US - Weekly review of the US hog industry, written by Glenn Grimes and Ron Plain.
calendar icon 19 July 2008
clock icon 4 minute read

Pork export demand is phenomenal with a gain of 98.2 percent in May from a year earlier. Pork exports in May of 2008 amounted to $43.62 per head slaughtered. This is up from $25.06 per head slaughtered in May of 2007. Pork by-product exports in May amounted to $6.23 per head slaughtered, which compares with $3.57 per head slaughtered in May a year earlier.

The total value of pork and pork variety meat exports in May amounted to $49.85 per hog slaughtered in 2008, up from $28.62 per head a year earlier.

The value of pork exports for January-May for each hog slaughtered in the U.S. was $33.51 --- up from $24.73 per hog slaughtered in 2007 for January-May. Pork variety meat exports for January-May at $4.80 per hog slaughter were up $1.38 per head from 12 months earlier at $3.42 per head. The total pork and pork variety meat exports for each hog slaughtered in the U.S. from January-May was $38.31 this is a 36 percent increase from the $28.51 per hog slaughtered in the first five months of 2007.

In May, pork exports amounted to 26.5 percent of U.S. slaughter or a little more than one out of every four hogs slaughtered. For January-May, 20.6 percent of U.S. pork production was exported. In carcass weight equivalent, pork exports for January-May were up 61 percent from a year earlier.

For January-May, pork exports to Japan were up 16.2 percent, to Mexico up 19 percent, to Canada up 25 percent, to South Korea up 13.5 percent, to Russia up 145.2 percent, to China and Hong Kong up 401.3 percent, to Taiwan down 5.8 percent, to Australia up 4.4 percent, and to other countries up 107.8 percent from 2007.

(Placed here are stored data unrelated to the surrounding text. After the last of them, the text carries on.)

Relaxed crystal structures

Si31C33 (P3m1), relaxed in r2SCAN:
{"group": "P3m1", "cell": {"a": 6.131, "c": 20.032}, "sites": [["Si", "1c", "2/3", "1/3", 0.001], ["Si", "3d", 0.1666, 0.8334, -0.001], ["C", "1c", "2/3", "1/3", 0.0976], ["C", "3d", 0.1667, 0.8333, 0.0929], ["Si", "1b", "1/3", "2/3", 0.1237], ["Si", "3d", 0.8367, 0.1633, 0.126], ["C", "1b", "1/3", "2/3", 0.2172], ["C", "3d", 0.8475, 0.1525, 0.2205], ["C", "1a", 0, 0, 0.2496], ["Si", "3d", 0.4985, 0.5015, 0.2488], ["C", "1a", 0, 0, 0.3314], ["C", "3d", 0.5001, 0.4999, 0.3416], ["Si", "1c", "2/3", "1/3", 0.3725], ["Si", "3d", 0.1651, 0.8349, 0.37], ["C", "1c", "2/3", "1/3", 0.466], ["C", "3d", 0.1651, 0.8349, 0.4644], ["Si", "1b", "1/3", "2/3", 0.4952], ["Si", "3d", 0.8335, 0.1665, 0.4969], ["C", "1b", "1/3", "2/3", 0.5902], ["C", "3d", 0.8334, 0.1666, 0.5912], ["Si", "1c", "2/3", "1/3", 0.6224], ["Si", "3d", 0.1668, 0.8332, 0.6223], ["C", "1c", "2/3", "1/3", 0.7165], ["C", "3d", 0.1668, 0.8332, 0.7165], ["Si", "1a", 0, 0, 0.7481], ["Si", "3d", 0.5, 0.5, 0.748], ["C", "1a", 0, 0, 0.8425], ["C", "3d", 0.5, 0.5, 0.8421], ["Si", "1b", "1/3", "2/3", 0.8734], ["Si", "3d", 0.8329, 0.1671, 0.8737], ["C", "1b", "1/3", "2/3", 0.9674], ["C", "3d", 0.8328, 0.1672, 0.968]]}

Si29C31 (Cm), relaxed in r2SCAN:
{"group": "Cm", "cell": {"a": 5.304, "b": 15.314, "c": 15.027, "beta": 89.99}, "sites": [["Si", "2a", 0, 0, 0.001], ["Si", "4b", -0.0034, 0.1995, 0.0012], ["Si", "4b", -0.0016, 0.4, 0.0004], ["C", "2a", 0.0028, 0, 0.1272], ["C", "4b", -0.0051, 0.1989, 0.1276], ["C", "4b", -0.0015, 0.3998, 0.1258], ["Si", "2a", 0.3392, 0, 0.1694], ["Si", "4b", 0.3296, 0.2001, 0.1675], ["Si", "4b", 0.3289, 0.4023, 0.1695], ["C", "2a", 0.3688, 0, 0.2965], ["C", "4b", 0.3254, 0.2009, 0.2922], ["C", "4b", 0.3178, 0.4116, 0.2965], ["C", "2a", 0.6672, 0, 0.3334], ["Si", "4b", 0.6615, 0.1966, 0.3339], ["Si", "4b", 0.6668, 0.4025, 0.3343], ["C", "2a", 0.6654, 0, 0.4444], ["C", "4b", 0.6646, 0.2, 0.458], ["C", "4b", 0.665, 0.3998, 0.4581], ["Si", "2a", 0.9948, 0, 0.4963], ["Si", "4b", -0.0019, 0.2001, 0.4995], ["Si", "4b", 0.0001, 0.4012, 0.4964], ["C", "2a", -0.0051, 0, 0.6227], ["C", "4b", -0.0015, 0.2002, 0.6248], ["C", "4b", -0.0005, 0.401, 0.6229], ["Si", "2a", 0.6648, 0, 0.666], ["Si", "4b", 0.6648, 0.1995, 0.6658], ["Si", "4b", 0.6648, 0.4003, 0.6649], ["C", "2a", 0.6651, 0, 0.7912], ["C", "4b", 0.6642, 0.1997, 0.7913], ["C", "4b", 0.6651, 0.4001, 0.7907], ["Si", "2a", 0.3317, 0, 0.8328], ["Si", "4b", 0.3308, 0.2, 0.8331], ["Si", "4b", 0.3319, 0.4001, 0.833], ["C", "2a", 0.332, 0, 0.9581], ["C", "4b", 0.3305, 0.2001, 0.9589], ["C", "4b", 0.3319, 0.4003, 0.9585]]}

Si16C17 (P31m), relaxed in r2SCAN:
{"group": "P31m", "cell": {"a": 5.308, "c": 27.562}, "sites": [["Si", "3c", 0.3346, 0, 0.0014], ["C", "3c", 0.3366, 0, 0.0701], ["Si", "3c", 0.6731, 0, 0.0929], ["C", "3c", 0.7017, 0, 0.1617], ["C", "1a", 0, 0, 0.1818], ["Si", "2b", "1/3", "2/3", 0.1823], ["C", "1a", 0, 0, 0.2418], ["C", "2b", "1/3", "2/3", 0.2494], ["Si", "3c", 0.3299, 0, 0.2697], ["C", "3c", 0.3305, 0, 0.3382], ["Si", "3c", 0.666, 0, 0.3612], ["C", "3c", 0.6662, 0, 0.4299], ["Si", "3c", 0.3333, 0, 0.4527], ["C", "3c", 0.3332, 0, 0.5212], ["Si", "1a", 0, 0, 0.5442], ["Si", "2b", "1/3", "2/3", 0.5442], ["C", "1a", 0, 0, 0.6129], ["C", "2b", "1/3", "2/3", 0.6128], ["Si", "3c", 0.3333, 0, 0.6356], ["C", "3c", 0.3333, 0, 0.7041], ["Si", "3c", 0.6666, 0, 0.727], ["C", "3c", 0.6666, 0, 0.7954], ["Si", "1a", 0, 0, 0.8184], ["Si", "2b", "1/3", "2/3", 0.8185], ["C", "1a", 0, 0, 0.8871], ["C", "2b", "1/3", "2/3", 0.8872], ["Si", "3c", 0.6669, 0, 0.9099], ["C", "3c", 0.6673, 0, 0.9784]]}

Si28B4C31 (P-43m), relaxed in r2SCAN:
{"group": "P-43m", "cell": {"a": 8.623}, "sites": [["B", "4e", 0.1543, 0.1543, 0.1543], ["Si", "4e", 0.6261, 0.6261, 0.6261], ["Si", "12i", 0.1197, 0.1197, 0.6312], ["Si", "12i", 0.3743, 0.3743, 0.1259], ["C", "3d", 0.5, 0, 0], ["C", "3c", 0, 0.5, 0.5], ["C", "1b", 0.5, 0.5, 0.5], ["C", "12i", 0.2407, 0.2407, 0.0114], ["C", "12i", 0.2479, 0.2479, 0.5036]]}

Si17C18 (R3), relaxed in r2SCAN:
{"group": "R3", "cell": {"a": 8.107, "c": 37.605}, "sites": [["Si", "3a", 0, 0, 0.3333], ["Si", "9b", 0.0462, 0.8138, 0.0006], ["Si", "9b", 0.6174, 0.523, 0], ["C", "3a", 0, 0, 0.3834], ["C", "9b", 0.0412, 0.8302, 0.0517], ["C", "9b", 0.6124, 0.5198, 0.0501], ["C", "3a", 0, 0, 0.0666], ["Si", "9b", 0.2821, 0.8586, 0.0667], ["Si", "9b", 0.7217, 0.1446, 0.0667], ["C", "3a", 0, 0, 0.111], ["C", "9b", 0.2857, 0.8568, 0.1165], ["C", "9b", 0.7147, 0.1433, 0.1165], ["Si", "3a", 0, 0, 0.7996], ["Si", "9b", 0.9532, 0.1886, 0.1317], ["Si", "9b", 0.381, 0.4761, 0.133], ["C", "3a", 0, 0, 0.8496], ["C", "9b", 0.953, 0.1886, 0.1822], ["C", "9b", 0.3811, 0.4764, 0.183], ["Si", "3a", 0, 0, 0.5332], ["Si", "9b", 0.0475, 0.8097, 0.1996], ["Si", "9b", 0.6201, 0.5252, 0.1993], ["C", "3a", 0, 0, 0.5836], ["C", "9b", 0.0479, 0.8098, 0.25], ["C", "9b", 0.6198, 0.5247, 0.2496], ["Si", "3a", 0, 0, 0.9325], ["Si", "9b", 0.9517, 0.1901, 0.2667], ["Si", "9b", 0.3816, 0.476, 0.2666], ["C", "3a", 0, 0, 0.9823], ["C", "9b", 0.9508, 0.19, 0.3169], ["C", "9b", 0.3824, 0.4759, 0.3169]]}

Si17C18 (Cm), relaxed in r2SCAN:
{"group": "Cm", "cell": {"a": 5.308, "b": 15.327, "c": 17.631, "beta": 95.77}, "sites": [["Si", "2a", 0, 0, 0.001], ["Si", "4b", 0.0033, 0.1995, 0.0012], ["Si", "4b", 0.0014, 0.4, 0.0005], ["C", "2a", 0.0331, 0, 0.1091], ["C", "4b", 0.0411, 0.1989, 0.1095], ["C", "4b", 0.0371, 0.3998, 0.1079], ["Si", "2a", 0.7088, 0, 0.1453], ["Si", "4b", 0.7178, 0.2001, 0.1437], ["Si", "4b", 0.7191, 0.4023, 0.1454], ["C", "2a", 0.7156, 0, 0.2541], ["C", "4b", 0.7576, 0.2009, 0.2505], ["C", "4b", 0.7664, 0.4116, 0.2541], ["C", "2a", 0.4276, 0, 0.2858], ["Si", "4b", 0.4334, 0.1967, 0.2862], ["Si", "4b", 0.4283, 0.4025, 0.2865], ["C", "2a", 0.4611, 0, 0.3808], ["C", "4b", 0.4658, 0.2, 0.3926], ["C", "4b", 0.4654, 0.3998, 0.3926], ["Si", "2a", 0.1462, 0, 0.4251], ["Si", "4b", 0.144, 0.2, 0.4278], ["Si", "4b", 0.1413, 0.4011, 0.4251], ["C", "2a", 0.1823, 0, 0.5331], ["C", "4b", 0.1793, 0.2, 0.5348], ["C", "4b", 0.1777, 0.401, 0.5331], ["Si", "2a", 0.859, 0, 0.5694], ["Si", "4b", 0.857, 0.1996, 0.57], ["Si", "4b", 0.8585, 0.4002, 0.5702], ["C", "2a", 0.8946, 0, 0.6775], ["C", "4b", 0.8934, 0.1998, 0.6779], ["C", "4b", 0.8942, 0.4001, 0.678], ["Si", "2a", 0.2394, 0, 0.7137], ["Si", "4b", 0.2391, 0.2, 0.7136], ["Si", "4b", 0.2394, 0.4001, 0.7137], ["C", "2a", 0.275, 0, 0.8211], ["C", "4b", 0.2753, 0.2, 0.8213], ["C", "4b", 0.2752, 0.4, 0.8212], ["Si", "2a", 0.6203, 0, 0.857], ["Si", "4b", 0.6208, 0.2001, 0.8573], ["Si", "4b", 0.6204, 0.4001, 0.8571], ["C", "2a", 0.6557, 0, 0.9643], ["C", "4b", 0.6572, 0.2002, 0.965], ["C", "4b", 0.6561, 0.4003, 0.9646]]}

Net pork exports as a percent of production for January-May were 16.96 percent. This compared with net pork exports for January-May of 2007 of 9.56 percent of production or a gain of 7.4 percentage points of production.

This is the major reason demand for live hogs in January-May were up 6.8 percent and consumer demand for pork for these five months was down 1.9 percent from 12 months earlier.

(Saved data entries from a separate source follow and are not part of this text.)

Relaxed structures: SiC

The amount of W in SiC was varied, by putting it in place of one Si atom (site 4 of 8) in cells of 48 and 16 atoms. In each cell the atoms and the lattice relaxed.

W substituting for Si (site 4 of 8) in SiC (R3m), 4.17% W, spin-polarized, relaxed in r2SCAN:
48
Lattice="4.646 -2.6824 0 -4.646 -2.6823 0 1.5486 -0.8941 -20.2135" pbc="T T T"
C -1.549 -2.682 -19.649
C 1.549 -2.682 -19.58
C 4.646 -2.682 -19.58
Si 1.549 -2.682 -17.683
Si 4.646 -2.682 -17.683
W -1.549 -2.682 -17.574
C 1.412 -4.392 -16.977
C 3.097 -1.946 -16.978
C 0.136 -1.71 -16.978
Si 1.512 -4.45 -15.101
Si 0.037 -1.767 -15.101
Si 3.097 -1.83 -15.101
C -1.549 -2.682 -14.533
C 1.549 -2.682 -14.447
C 4.646 -2.682 -14.447
Si -1.549 -2.682 -12.604
Si 1.549 -2.682 -12.572
Si 4.646 -2.682 -12.572
C -3.093 -3.574 -11.961
C -0.004 -3.574 -11.961
C 3.097 -3.582 -11.961
Si -3.094 -3.575 -10.07
Si -0.003 -3.575 -10.07
Si 3.097 -3.58 -10.07
C 1.547 -4.47 -9.448
C 0.001 -1.787 -9.449
C 3.097 -1.79 -9.449
Si 1.548 -4.47 -7.557
Si 0.001 -1.788 -7.558
Si 3.097 -1.789 -7.558
C -1.548 -2.683 -6.936
C 1.549 -2.682 -6.935
C 4.646 -2.683 -6.935
Si -1.549 -2.682 -5.045
Si 1.549 -2.682 -5.045
Si 4.646 -2.682 -5.045
C -3.097 -3.575 -4.425
C 0.001 -3.577 -4.425
C 3.096 -3.577 -4.425
Si -3.097 -3.574 -2.529
Si 0.002 -3.577 -2.529
Si 3.096 -3.577 -2.529
C -1.543 -2.686 -1.903
C 1.549 -2.676 -1.903
C 4.64 -2.686 -1.903
Si -1.544 -2.685 -0.01
Si 1.549 -2.677 -0.01
Si 4.641 -2.685 -0.01

W substituting for Si (site 4 of 8) in SiC (R3m), 4.17% W, spin-polarized, relaxed in PBEsol:
48
Lattice="4.642 -2.6801 0.0003 -4.6421 -2.6801 -0.0001 1.5465 -0.8929 -20.2118" pbc="T T T"
C -1.548 -2.68 -19.638
C 1.547 -2.68 -19.582
C 4.641 -2.68 -19.582
Si 1.546 -2.679 -17.694
Si 4.641 -2.68 -17.694
W -1.55 -2.679 -17.588
C 1.428 -4.398 -16.978
C 3.093 -1.921 -16.978
C 0.116 -1.718 -16.978
Si 1.517 -4.449 -15.098
Si 0.029 -1.769 -15.098
Si 3.094 -1.821 -15.098
C -1.548 -2.68 -14.521
C 1.547 -2.68 -14.451
C 4.642 -2.68 -14.451
Si -1.548 -2.68 -12.598
Si 1.547 -2.68 -12.571
Si 4.642 -2.68 -12.571
C -3.091 -3.571 -11.96
C -0.004 -3.571 -11.96
C 3.094 -3.578 -11.96
Si -3.092 -3.572 -10.068
Si -0.003 -3.572 -10.068
Si 3.094 -3.576 -10.068
C 1.546 -4.466 -9.446
C 0.001 -1.786 -9.447
C 3.095 -1.788 -9.447
Si 1.547 -4.466 -7.555
Si 0 -1.786 -7.555
Si 3.095 -1.787 -7.555
C -1.547 -2.68 -6.934
C 1.547 -2.68 -6.933
C 4.642 -2.68 -6.933
Si -1.547 -2.68 -5.043
Si 1.547 -2.68 -5.042
Si 4.642 -2.68 -5.042
C -3.094 -3.572 -4.423
C 0.001 -3.574 -4.423
C 3.094 -3.574 -4.423
Si -3.095 -3.571 -2.527
Si 0.002 -3.574 -2.527
Si 3.093 -3.574 -2.527
C -1.543 -2.683 -1.901
C 1.547 -2.674 -1.901
C 4.637 -2.683 -1.901
Si -1.54 -2.684 -0.01
Si 1.547 -2.672 -0.009
Si 4.635 -2.684 -0.009

W substituting for Si (site 4 of 8) in SiC (R3m), 4.17% W, spin-polarized, relaxed in HSE06:
48
Lattice="4.6388 -2.6782 -0.0001 -4.6388 -2.6782 0 1.5465 -0.8929 -20.1687" pbc="T T T"
C -1.546 -2.678 -19.596
C 1.546 -2.678 -19.539
C 4.639 -2.678 -19.539
Si 1.547 -2.678 -17.649
Si 4.639 -2.678 -17.649
W -1.546 -2.678 -17.518
C 1.409 -4.384 -16.942
C 3.093 -1.945 -16.942
C 0.138 -1.706 -16.942
Si 1.508 -4.442 -15.069
Si 0.038 -1.764 -15.069
Si 3.093 -1.83 -15.069
C -1.546 -2.678 -14.507
C 1.546 -2.678 -14.415
C 4.639 -2.678 -14.415
Si -1.546 -2.678 -12.579
Si 1.546 -2.678 -12.544
Si 4.639 -2.678 -12.544
C -3.088 -3.568 -11.936
C -0.005 -3.568 -11.936
C 3.093 -3.577 -11.937
Si -3.089 -3.569 -10.048
Si -0.003 -3.569 -10.048
Si 3.093 -3.575 -10.048
C 1.545 -4.463 -9.428
C 0.002 -1.785 -9.428
C 3.093 -1.787 -9.428
Si 1.546 -4.463 -7.54
Si 0.001 -1.785 -7.54
Si 3.093 -1.786 -7.54
C -1.546 -2.678 -6.921
C 1.546 -2.678 -6.919
C 4.639 -2.678 -6.919
Si -1.546 -2.678 -5.033
Si 1.546 -2.678 -5.032
Si 4.639 -2.678 -5.032
C -3.092 -3.57 -4.415
C 0.001 -3.571 -4.415
C 3.092 -3.572 -4.415
Si -3.092 -3.569 -2.522
Si 0.002 -3.572 -2.522
Si 3.091 -3.572 -2.522
C -1.541 -2.681 -1.898
C 1.546 -2.672 -1.898
C 4.634 -2.681 -1.898
Si -1.543 -2.68 -0.009
Si 1.546 -2.674 -0.009
Si 4.635 -2.68 -0.009

W substituting for Si (site 4 of 8) in SiC (R3m), 4.17% W, spin-polarized, relaxed in HISS:
48
Lattice="4.6182 -2.6663 -0.0001 -4.6182 -2.6663 0 1.5397 -0.889 -20.0736" pbc="T T T"
C -1.539 -2.666 -19.512
C 1.54 -2.666 -19.445
C 4.619 -2.667 -19.445
Si 1.54 -2.667 -17.561
Si 4.619 -2.667 -17.561
W -1.539 -2.667 -17.436
C 1.398 -4.362 -16.86
C 3.079 -1.942 -16.86
C 0.143 -1.696 -16.86
Si 1.5 -4.421 -14.998
Si 0.04 -1.755 -14.998
Si 3.079 -1.824 -14.998
C -1.539 -2.666 -14.44
C 1.54 -2.666 -14.345
C 4.619 -2.666 -14.346
Si -1.539 -2.666 -12.52
Si 1.54 -2.666 -12.484
Si 4.618 -2.666 -12.484
C -3.074 -3.552 -11.88
C -0.005 -3.552 -11.88
C 3.079 -3.561 -11.88
Si -3.075 -3.553 -10
Si -0.003 -3.553 -10
Si 3.079 -3.559 -10
C 1.538 -4.443 -9.384
C 0.002 -1.777 -9.384
C 3.079 -1.78 -9.384
Si 1.539 -4.443 -7.504
Si 0.001 -1.777 -7.505
Si 3.079 -1.778 -7.505
C -1.539 -2.666 -6.889
C 1.539 -2.666 -6.887
C 4.618 -2.666 -6.887
Si -1.539 -2.666 -5.009
Si 1.539 -2.666 -5.008
Si 4.618 -2.666 -5.008
C -3.079 -3.554 -4.395
C 0.001 -3.556 -4.395
C 3.078 -3.556 -4.395
Si -3.079 -3.553 -2.511
Si 0.002 -3.556 -2.511
Si 3.077 -3.556 -2.511
C -1.534 -2.67 -1.891
C 1.539 -2.66 -1.891
C 4.613 -2.67 -1.891
Si -1.536 -2.668 -0.01
Si 1.539 -2.662 -0.01
Si 4.615 -2.668 -0.01

W substituting for Si (site 4 of 8) in SiC (R3m), 12.5% W, spin-polarized, relaxed in r2SCAN:
16
Lattice="-1.5433 2.6731 0 1.5433 2.6731 0 -1.5433 -0.891 -20.6951" pbc="T T T"
C -1.543 2.673 -20.262
W -1.543 2.673 -18.156
C -1.543 0.891 -17.189
Si -1.543 0.891 -15.29
C -1.543 2.673 -14.667
Si -1.543 2.673 -12.763
C 0 1.782 -12.146
Si 0 1.782 -10.249
C 0 3.564 -9.631
Si 0 3.564 -7.735
C -1.543 2.673 -7.116
Si -1.543 2.673 -5.221
C 0 1.782 -4.605
Si 0 1.782 -2.703
C -1.543 2.673 -2.082
Si -1.543 2.673 -0.179

W substituting for Si (site 4 of 8) in SiC (R3m), 12.5% W, spin-polarized, relaxed in PBEsol:
16
Lattice="-1.5411 2.6692 0 1.5411 2.6692 0 -1.5411 -0.8897 -20.7009" pbc="T T T"
C -1.541 2.669 -20.258
W -1.541 2.669 -18.166
C -1.541 0.89 -17.197
Si -1.541 0.89 -15.293
C -1.541 2.669 -14.67
Si -1.541 2.669 -12.766
C 0 1.779 -12.149
Si 0 1.779 -10.252
C 0 3.559 -9.633
Si 0 3.559 -7.738
C -1.541 2.669 -7.118
Si -1.541 2.669 -5.223
C 0 1.779 -4.605
Si 0 1.779 -2.705
C -1.541 2.669 -2.083
Si -1.541 2.669 -0.181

The average weight of barrows and gilts in Iowa-Minnesota for the week ending July 12 was up 0.9 pound from a week earlier at 260.5 pounds but down 2.8 pounds from a year earlier. The evidence is strong that hog producers are more current with marketings than a year earlier. Having marketings more current this fall will minimize the potential negative impact of short slaughter capacity relative to supply.

The strong export demand pushed pork cutout higher this week. The cutout Thursday afternoon at $83.07 per cwt of carcass was up $2.21 per cwt from a week earlier.

Loin prices at $99.97 per cwt were up $2.21 per cwt, Boston butts at $85.05 per cwt were down $4.85 per cwt, hams at $85.75 per cwt were up $8.02 per cwt and bellies at $84.53 per cwt were up $1.18 per cwt from seven days earlier.

Top live hog prices this Friday morning were $1.50 to $5.00 per cwt higher compared to last week. The weighted average negotiated carcass prices were $0.24 lower to $5.15 per cwt higher compared to a week earlier.

The top live prices Friday morning for select markets were: Peoria $47.00 per cwt, Zumbrota, Minnesota, $52.00 per cwt, and interior Missouri $51.25 per cwt. The weighted average carcass prices for negotiated hogs by area were: western Cornbelt $76.11 per cwt, eastern Cornbelt $73.65 per cwt, Iowa-Minnesota $76.12 per cwt, and nation $74.46 per cwt.

Slaughter this week under Federal Inspection was estimated at 2145 thousand head, up 9.6 percent from a year earlier.